NOTE: There is an approved standardized plan-of-instruction for this coruse. This course provides an in depth study of direct current(DC) electronic theory. Topics include atomic theory, magnetism, properties of conductors and insulators, and characteristics of series, parallel, and series-parallel circuits. Inductors and capacitors are introduced and their effects on DC circuits are examined. Students are prepared to analyze complex DC circuits, solve for unknown circuit variables and to use basic electronic test equipment. This course also provides hands on laboratory exercises to analyze, construct, test, and troubleshoot DC circuits. Emphasis is placed on the use of scientific calculator and the operation of common test equipment used to analyze and trouble shoot DC and to provce the theories taught during classroom instruction. This is a CORE course.

Credits

3

Prerequisites

As required by college.

INT 102 : Industrial Maintenance Cutting/Welding

This course provides instruction in the fundamentals of acetylene cutting and the basic SMAW (stick) welding. Topics covered are acetylene torch cutting equipment, safety and use; welding safety, welding hand tools, type of welding machines and welding rods, determining types of metal, welding passes, beads, and joints.

Credits

2

INT 103 : AC Fundamentals

NOTE: There is an approved standardized plan-of-instruction for this coruse. This course provides an in depth study of alternating current (AC) electronic theory. Students are prepared to analyze complex AC circuit configurations with resistors, capacitors, and inductors in series and parallel combinations. Topics include electrical safety and lock out procedures, specific AC theory functions such as RLC, impedance, phase relationships, and power factor. Students will be able to dfine terms, identrify waveforms, solve complex mathematical problems, construct circuits, explain circuit characteristics, identify components, and make accurate circuit measurements using appropriate measurement instruments. They should also be able to perform fundamental taskes associated with troubleshooting, repairing, and maintaining industrial AC systems. This is a CORE course.

Credits

3

Prerequisites

As required by college.

INT 106 : Elements of Industrial Mechanics

This course provides instruction in basic physics concepts applicable to industrial mechanics. Topics include mechanical principles with emphasis placed on power transmission and specific mechanical components.
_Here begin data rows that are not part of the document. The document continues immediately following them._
Estimates, from a fitted model

Columns: ML-estimated forbidden gap [electron volts]; ML-estimated Debye temperature θ_D [kelvins]; ML-estimated atomic volume [Å³]; ML-estimated bulk modulus [GPa]; ML-estimated Young's modulus [GPa]
Ba3CdSe4 is 2.68 190 31.9 41 53
CeOS2Sb is 0.97 260 21.3 68 75
Zn(GdS2)2 is 2.88 270 23.2 68 75
Al3GaAuN5 is 2.55 560 11.29 190 253
Tl2AgSbBr6 is 2.20 120 32.2 20 20.6
Zn0.94Mg0.06Cu2SiS4 is 3.05 360 18.29 90 92
As0.5BN0.5 is 1.85 790 10.37 190 340
In2Bi4Se8XeF4 is 1.11 160 24.4 31 40.3
CuGa0.08In0.92Te2 is 1.01 200 29.3 43 52
Al1.8Co0.2NiO4 is 3.35 700 9.43 210 241
AgAl3Sb2Se2 is 1.52 240 26.3 56 59
Zn3Fe4SiO11 is 2.20 540 10.59 180 173
CsTi0.7Si0.3P2Te8 is 0.65 130 34.7 15 20.4
TeBi0.9Ga0.1Cl is 0.81 150 31.8 27 28.1
FeGa2.73Al0.27 is 0.39 400 15.80 100 174
Eu3Bi1.84Sb2.16S9 is 1.13 220 25.5 43 54
Ag2GeS2.76O0.24 is 1.99 200 21.6 51 40.4
Ba1.98Ca1.86La0.02MnSe2O2 is 2.15 240 23.1 56 76
NaLuSe2 is 3.21 240 24.6 44 69
Ca0.9Cd0.1O is 5.71 580 13.82 120 178
Fm-3m Ba0.1Kr0.9 is 9.60 79 46.0 5.2 5.8
Cs2Zn0.06Be0.94Se2H4O2 (#66) is 3.87 180 19.59 16 21.1
Li0.8Fe1.6Se1.5S0.5 is 0.82 230 19.48 36 47.4
NaAs3F10 is 5.85 220 15.46 16 23.5
BaS0.1Se0.9 is 3.31 210 35.3 42 58
Ba3Sc3SI3O14 is 3.81 300 16.95 63 73
NaDyTe2 is 2.12 190 31.5 31 47.5
FeZnMo2.55Ti0.45O8 is 1.06 460 11.00 160 169
GeTeSe is 1.06 170 29.5 21 30.4
Y2AlSbO7 is 5.26 600 11.59 190 267
Rb2Zn3S4 is 3.82 250 24.0 34 48.6
LaSe0.1S1.9 is 2.36 300 23.5 71 89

## Rb7Te4Se (space group P6_3mc)
ML-r2SCAN+rVV10 results
estimated band gap: 0.2 eV

## In0.625Al0.125Ga0.25As/GaAs1−xSbx (x = 0.9375) heterostructure (substrate: InP(001))
ML-HSE06+SOC results
remark: this method failed a lab check
hole barrier from the first layer into the second: -0.8 eV

## GaAs (space group P6_3mc), (10-10) face
ML-r2SCAN+rVV10 results
ionization potential: 5.1 eV

## KTaPb3O9 (space group P-6c2)
ML-r²SCAN results
hole mass: 5 m_e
Learned estimates of DFT results (not calculations):

Calculations on CaPoO3 (R-3) with ML-r2SCAN meta-GGA yield a Poisson's ratio of 0.309.
With ML-r2SCAN meta-GGA, we obtain for MoCoB (Pnma) a Poisson's ratio of 0.246.
With ML-r2SCAN meta-GGA, we obtain for MgAg2SiSe3S (Cm, monoclinic) a Poisson's ratio of 0.376.
Calculations on C6H8Ni2I2N2 (P-1, triclinic) with ML-r2SCAN+rVV10 yield a Poisson's ratio of 0.278.
With ML-r2SCAN meta-GGA, we obtain for RuCoY (P-62m, hexagonal) a Poisson's ratio of 0.347.
Calculations on Re2InO6 (P21/c, monoclinic) with ML-r2SCAN meta-GGA yield a Poisson's ratio of 0.279.
With ML-r2SCAN+U, we obtain for CoLi4O3 (Cc, monoclinic) a Poisson's ratio of 0.264.
Calculations on IrCrSi (Pnma, orthorhombic) with ML-r2SCAN meta-GGA yield a Poisson's ratio of 0.261.
With ML-r2SCAN meta-GGA, we obtain for CoCuC4 (P2/m, monoclinic) a Poisson's ratio of 0.284.
Calculations on RaAsAu (C2, monoclinic) with ML-r2SCAN meta-GGA yield a Poisson's ratio of 0.297.
Calculations on AgRh4Y3 (P4/mmm, tetragonal) with ML-r2SCAN meta-GGA yield a Poisson's ratio of 0.337.
With ML-r2SCAN meta-GGA, we obtain for Y4CaRaO8 (R3m, rhombohedral) a Poisson's ratio of 0.321.
Calculations on CsAsF6 (R-3) with ML-r2SCAN meta-GGA yield a Poisson's ratio of 0.304.
Calculations on Nd2Ba4FrN8 (I4mm, tetragonal) with ML-r2SCAN meta-GGA yield a Poisson's ratio of 0.276.
Calculations on MnFeO2 (P-3m1, trigonal) with ML-r2SCAN+rVV10 yield a Poisson's ratio of 0.337.
With ML-r2SCAN meta-GGA, we obtain for V2TiN3 (R-3m, rhombohedral) a Poisson's ratio of 0.217.
With ML-r2SCAN meta-GGA, we obtain for Zr4InMg (P4/mcc) a Poisson's ratio of 0.320.
Calculations on ScCsS2 (I-42d, tetragonal) with ML-r2SCAN+rVV10 yield a Poisson's ratio of 0.338.
Calculations on Al2Ga2CaBa (P-3m1, trigonal) with ML-r2SCAN meta-GGA yield a Poisson's ratio of 0.199.
With ML-r2SCAN meta-GGA, we obtain for YSr2F7 (P3m1, trigonal) a Poisson's ratio of 0.324.
Calculations on Ru9Ir13Zn6 (P4/mmm, tetragonal) with ML-r2SCAN meta-GGA yield a Poisson's ratio of 0.274.
With ML-r2SCAN meta-GGA, we obtain for LaAu2Sn (P63/mmc) a Poisson's ratio of 0.372.
Calculations on disulfur dibromide (Aea2, orthorhombic) with ML-r2SCAN+rVV10 yield a Poisson's ratio of 0.258.
With ML-r2SCAN meta-GGA, we obtain for V5Sc2Y3O20 (I41/amd, tetragonal) a Poisson's ratio of 0.325.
Crystal & Symmetry & System & Theory & Remark & Result \\
\hline
SrLa4Au5 & P4/mmm & - & ML-r²SCAN & - & shear modulus 21 GPa \\
Ge(CN2)2 & Pn-3m & (100) surface, from the bulk band edges & ML-r²SCAN & - & ionization energy 7.7 eV \\
I4/mmm TiH2(101) on Fm-3m ThSe(100) & - & - & ML-r²SCAN+rVV10 & this method failed a lab check & work of separation 1.3 J/m² \\
Ac1 Br6 Mg1 Rb1 & P-31c & - & ML-HSE06 & - & predicted band gap 5.6 eV \\
Re3Cr electrode on ZrO2 & - & - & ML-r²SCAN & a learned potential made the glass; this method failed a lab check & effective work function 4.2 eV \\
InP/In0.5625Al0.25Ga0.1875As heterojunction, strained to In0.375Al0.625As (001) & - & - & ML-HSE06 with spin–orbit coupling & this method failed a lab check & hole barrier from the first layer into the second -0.3 eV \\
Cu & Fm-3m & dilute Pt solute & ML-r²SCAN & - & heat of solution from its element -0.6 eV \\
Li1 Na1 S4 Y2 & P-1 & - & ML-r²SCAN & - & predicted band gap 2.5 eV \\
CuGaTe2 (103) grown on tetragonal HfO2 (100), fit 2 & - & - & ML-r²SCAN+rVV10 with HSE06 band edges & - & valence offset (film less substrate) 3.7 eV \\
Sr0.5Pb0.5SnO3/LaScO3 on SrTiO3(001) & - & - & an ML model of a dielectric-dependent hybrid with spin–orbit coupling & this method failed a lab check & hole barrier from the first layer into the second 0.6 eV \\
Mo5Si3 on SiGe(110) & - & - & ML-r²SCAN & - & interface energy 1.5 J/m² \\
Lu2 Te1 & P6_3/mmc & - & ML-r²SCAN & - & bulk modulus 62 GPa \\
Al4 C2 S1 Se1 & I-4 & fluorine dopant on a sulfur site & an ML model of the study of a defect (r²SCAN, against HSE06's band edges, with one trapped carrier's self-interaction removed) & further charges may be stable & defect's formation energy in mid-gap, under the growth that favours it 0.9 eV \\
As3 Hf3 Hg1 Re2 & Pmmm & - & ML-r²SCAN & - & plasma energy in r2SCAN 3.3 eV \\
C7H4FeS2O6 & I4mm & - & ML-r²SCAN+rVV10 & - & energy of formation -0.5 eV/atom \\
Ga8 Ti4 Y1 & I4/mmm & pair of Ga_Ti and Ti_Ga antisite defects, charge: 0 & ML-r²SCAN & - & energy to exchange two nearby atoms 1.6 eV \\
AlP (110) with a SnO2 (101) overlayer & - & - & ML-r²SCAN+rVV10 & this method failed a lab check & work of separation 1.9 J/m² \\
Ca3Sc2Fe3Au5 & I-4m2 & - & ML-r²SCAN & - & plasma frequency 2.4 eV \\
Cs2NaFeF6 & Fm-3m & (100) surface & ML-r²SCAN+U & - & surface energy 0.4 J/m2 \\
Hg0.0625Mg0.9375S0.75Te0.25/AlAsSb (Sb content 56.25%) heterojunction, strained to GaSb (001) & - & - & ML-HSE06 with spin–orbit coupling & this method failed a lab check & hole barrier from the first layer into the second -1.3 eV \\
crystalline Ir3W electrode on HfO2 & - & - & ML-r²SCAN & a learned potential made the glass & unrelaxed work of separation 2.3 J/m² \\
FeCo3B4 & Imm2 & (015) surface & ML-r²SCAN & - & work function 5.0 eV \\
GaAs/In0.375Al0.625P0.75Sb0.25 on GaAs0.4375P0.5625(001) & - & - & ML-HSE06 with spin–orbit coupling & this method failed a lab check & hole barrier from the first layer into the second 0.0 eV \\
AlGaP (Al content 81.25%)/AlAsP (P content 18.75%) heterojunction, strained to GaAs (001) & - & - & ML-HSE06 with spin–orbit coupling & this method failed a lab check & electron barrier from the first layer into the second 0.3 eV \\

Upon course completion, students will be able to apply principles relative to mechanical tools, fasteners, basic mechanics, lubrication, bearings, packing and seals.

Credits

3

INT 113 : Industrial Motor Control I

This course is a study of the construction, operating characteristics, and installation of different motor control circuits and devices.  Emphasis is placed on the control of three phase AC motors.  This course covers the use of motor control symbols, magnetic motor starters, running overload protection, pushbutton stations, multiple control stations, two wire control, three wire control, jogging control, sequence control, and ladder diagrams of motor control circuits.  Upon completion, students should be able to understand the operation of motor starters, overload protection, interpret ladder diagrams using pushbutton stations and understand complex motor control diagrams. 

Credits

3

INT 117 : Principles of Industrial Mechanics

This course provides instruction in basic physics concepts applicable to mechanics of industrial production equipment. Topics include the basic application of mechanical principles with emphasis on power transmission, specific mechanical components, alignment, and tension. Upon completion, students will be able to perform basic troubleshooting, repair and maintenance functions on industrial production equipment. This is a CORE course.

Credits

3

INT 118 : Fundamentals of Industrial Hydraulics and Pneumatics

This course is a study of the construction, operating characteristics, and installation of different motor control circuits and devices.  Emphasis is placed on the control of three phase AC motors.  This course covers the use of motor control symbols, magnetic motor starters, running overload protection, pushbutton stations, multiple control stations, two wire control, three wire control, jogging control, sequence control, and ladder diagrams of motor control circuits.  Upon completion, students should be able to understand the operation of motor starters, overload protection, interpret ladder diagrams using pushbutton stations and understand complex motor control diagrams. 

Credits

3

INT 121 : Industrial Hydraulics Troubleshooting

This course provides instruction in maintenance and troubleshooting procedures needed for safe and proper repair of hydraulic systems used with industrial production equipment. Topics include maintenance and troubleshooting procedures, hydraulic system maintenance and troubleshooting techniques, effects of heat, leakage, and contamination on components and system operation, component maintenance and troubleshooting, reading and interpreting system diagrams, and design and troubleshooting of hydraulic circuits and systems. Upon course completion, students will demonstrate the ability to troubleshoot and repair industrial hydraulic systems.

Credits

3

INT 127 : Principles of Industrial Pumps and Piping Systems

This course provides information in the fundamental concepts of industrial pumps and piping systems. Topics include pump identification, operation, and installation; maintenance and troubleshooting; and piping systems and their installation. Upon course completion, students will be able to install, maintain, and troubleshoot industrial pumps and piping systems.

Credits

3

INT 134 : Principles of Industrial Maintenance Welding and Metal Cutting Techniques

This course provides instruction in the fundamentals of acetylene cutting and the basics of welding needed for the maintenance and repair of industrial production equipment. Topics include oxy-fuel safety, choice of cutting equipment, proper cutting angles, equipment setup, cutting plate and pipe, hand tools, types of metal welding machines, rod and welding joints, and common welding passes and beads. Upon course completion, students will demonstrate the ability to perform metal welding and cutting techniques necessary for repairing and maintaining industrial equipment.

Credits

3

INT 139 : Introduction to Robotic Programming

This course provides an introduction robotic programming.  Emphasis is placed on but not limited to the following: Safety, motion programming, creating and editing programs, I/O instructions, macros, file and program storage.  Upon completion the student will bw able to safely perform basic functions in the work cell as well as program a robot to perform simple functions.

Credits

3

INT 142 : F.A.M.E Manufacturing Core Exercise 2, Workplace Visual Organization (5S)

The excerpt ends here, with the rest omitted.